The company manager at Northampton, Meryl Couper, began by giving the ambassadors a backstage tour. She explained how the props for the play- many of them incredibly detailed and specific- had been sourced: they included an original edition of Siegfried Sassoon’s 1917 poetry collection The Old Huntsman, and a statue from the Ancient World that had been painstakingly recreated by a sculptor. As the crew fitted up for the matinee performance, the ambassadors were able to explore the stage area and look out into the magnificent, 530-seat Royal auditorium.
The Head of Wardrobe, Vanessa Marshall, then spoke about how the many costumes for Regeneration had been assembled. Due to the number of First World War shows being produced this year to mark the centenary, Vanessa explained the difficulties that her department had faced in sourcing the necessary number of military uniforms with the correct insignia. In addition to renting from military costumier Khaki Devil, many of the costumes had been made or altered on site, such as Dr Rivers’ coat in the play’s final scene. Vanessa also gave a brief history of the Royal Welch Fusiliers, the regiment of Sassoon and his friend Robert Graves, and had one of
their jackets on hand to show the ambassadors their impressive level of detail, which is a testament to the creative team’s commitment to historical accuracy.
Two of the Wolverhampton ambassadors, Natalie, 15 and Imogen, 16, were also Theatre Cloud case studies. They will watch five of Theatre Cloud’s productions (of which Regeneration is the third, following Brassed Off and To Sir, With Love) and then write short articles about how the pieces have affected them. Before the performance began, Natalie and Imogen said that they were looking forward to “finding out the truth about the war”, but admitted that they probably would not have attended the production had they not been part of the case study scheme. What is encouraging is that they had not heard of the novel before the Theatre Cloud project, which suggests that by creating these educational opportunities for their audiences, Theatre Cloud is introducing new people not only to theatre, but also to Pat Barker’s wonderful work. After the performance, Natalie and Imogen commented that the show was “incredible”, and that they would definitely recommend it to their friends and family when it arrives in Wolverhampton. Several members of the cast were kind enough to meet with the ambassadors after the performance, and it was fascinating to hear them discuss the content of the play and the rehearsal process.

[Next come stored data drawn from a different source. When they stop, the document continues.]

Machine-learning estimates, not calculations

formula & functional & remark & work of separation W_sep [J m-2] \\
\hline
Nb2O5 (100) [C2/c] covered by NbSi2 (0001) [P6_222] & ML-predicted r2SCAN+rVV10 & this method failed a lab check: work of separation & 1.68 \\
Fm-3m KCl(100) on Fd-3m C(111) & ML-predicted r2SCAN+rVV10 & - & 0.38 \\
HgIn (01-12) [R-3m] covered by YRh2 (110) [Fd-3m] & ML-predicted r2SCAN+rVV10 & - & 2.71 \\
C2/m CoGe(110) on Pm-3m ZrRh3(100) & ML-predicted r2SCAN+rVV10 & - & 3.99 \\
P-6m2 NbN(10-11) on P-421m BaTe3(101) & ML-predicted r2SCAN+rVV10 & this method failed a lab check: work of separation & 2.54 \\
MoO2 (010) [P2_1/c] covered by CoAl (100) [Pm-3m] & ML-predicted r2SCAN+rVV10 & - & 2.91 \\
GdAlO3 (100) [Pnma] covered by W (110) [Im-3m] & ML-predicted r2SCAN+rVV10 & this method failed a lab check: work of separation & 2.17 \\
RbHoSe2 (11-20) [R-3m] covered by PtSb (10-11) [P6_3/mmc] & ML-predicted r2SCAN+rVV10 & this method failed a lab check: work of separation & 1.05 \\
P63/mmc PtSn(10-10) on I41/a BaMoO4(001) & ML-predicted r2SCAN+rVV10 & this method failed a lab check: work of separation & 0.48 \\
R-3 Mo3Te4(10-11) on Cmcm TiSi2(010) & ML-predicted r2SCAN+rVV10 & - & 1.68 \\
Ti3SiC2 (0001) [P6_3/mmc] covered by NbRh3 (100) [Pm-3m] & ML-predicted r2SCAN+rVV10 & - & 5.89 \\
P63/mmc Ta2GaC(0001) on Pa-3 SrN2O6(111) & ML-predicted r2SCAN+rVV10 & this method failed a lab check: work of separation & 4.69 \\
Fm-3m LaBi(100) on Fm-3m Th(110) & ML-predicted r2SCAN+rVV10 & - & 1.38 \\
P63/mmc Ti(0001) on F-43m GaSb(111)A & ML-predicted r2SCAN+rVV10 & this method failed a lab check: work of separation & 2.61 \\
TbZn (110) [Pm-3m] covered by HfB2 (10-11) [P6/mmm] & ML-predicted r2SCAN+rVV10 & - & 2.95 \\
Pnna GeAsSe(001) on 4H SiC(11-20) & ML-predicted r2SCAN+rVV10 & - & 0.99 \\
BeO (10-10) [P6_3mc] covered by Al4CO4 (110) [Cmc2_1] & ML-predicted r2SCAN+rVV10 & - & 1.43 \\
PtSn2 (110) [Fm-3m] covered by Ru5Si3 (110) [Pbam] & ML-predicted r2SCAN+rVV10 & - & 2.72 \\
Cu (111) [Fm-3m] covered by Mo3B2 (100) [P4/mbm] & ML-predicted r2SCAN+rVV10 & - & 3.98 \\
Im-3m Mo(110) on I4/mcm Pt3Ge(112) & ML-predicted r2SCAN+rVV10 & - & 4.62 \\
Im-3m W(100) on I4/m Ti4O5(101) & ML-predicted r2SCAN+rVV10 & - & 4.75 \\
CsAu (100) [Pm-3m] covered by Cu3Au (100) [Pm-3m] & ML-predicted r2SCAN+rVV10 & this method failed a lab check: work of separation & 1.5 \\
FeSi (100) [P2_13] covered by LaSe (100) [Fm-3m] & ML-predicted r2SCAN+rVV10 & this method failed a lab check: work of separation & 2.8 \\
Zr2Ni (211) [I4/mcm] covered by LiPd (10-11) [P-6m2] & ML-predicted r2SCAN+rVV10 & - & 2.85 \\
BaTiO3 (100) [Amm2] covered by PbZrO3 (001) [Pbam] & ML-predicted r2SCAN+rVV10 & - & 2.5 \\
CdO (100) [Fm-3m] covered by NdTe (100) [Fm-3m] & ML-predicted r2SCAN+rVV10 & this method failed a lab check: work of separation & 1.52 \\
Fm-3m PrH2(110) on P212121 BaGeO3(001) & ML-predicted r2SCAN+rVV10 & this method failed a lab check: work of separation & 0.94 \\
CaBr2 (010) [Pnnm] covered by Ag (100) [Fm-3m] & ML-predicted r2SCAN+rVV10 & this method failed a lab check: work of separation & 0.4 \\
InGaO3 (0001) [P6_3/mmc] covered by WSe2 (0001) [P6_3/mmc] & ML-predicted r2SCAN+rVV10 & - & 0.26 \\
SrCN2 (01-12) [R-3m] covered by PtP2 (100) [Pa-3] & ML-predicted r2SCAN+rVV10 & - & 0.7 \\
Fm-3m Yb(111) on I4/mcm W5Si3(110) & ML-predicted r2SCAN+rVV10 & - & 2.68 \\
PbTe (100) [Fm-3m] covered by Na2HgO2 (110) [I4/mmm] & ML-predicted r2SCAN+rVV10 & - & 0.48 \\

As the ambassadors left Northampton, it was clear that they are very much looking forward to welcoming this remarkable production to their own theatres.
Regeneration premiered on 2 September 2014 (previews from 29 August) at Royal & Derngate, Northampton, where it continues until 20 September 2014. It then tours to York, Edinburgh, Bradford, Nottingham, Cheltenham, Richmond, Wolverhampton, Darlington and Blackpool where it concludes on 29 November.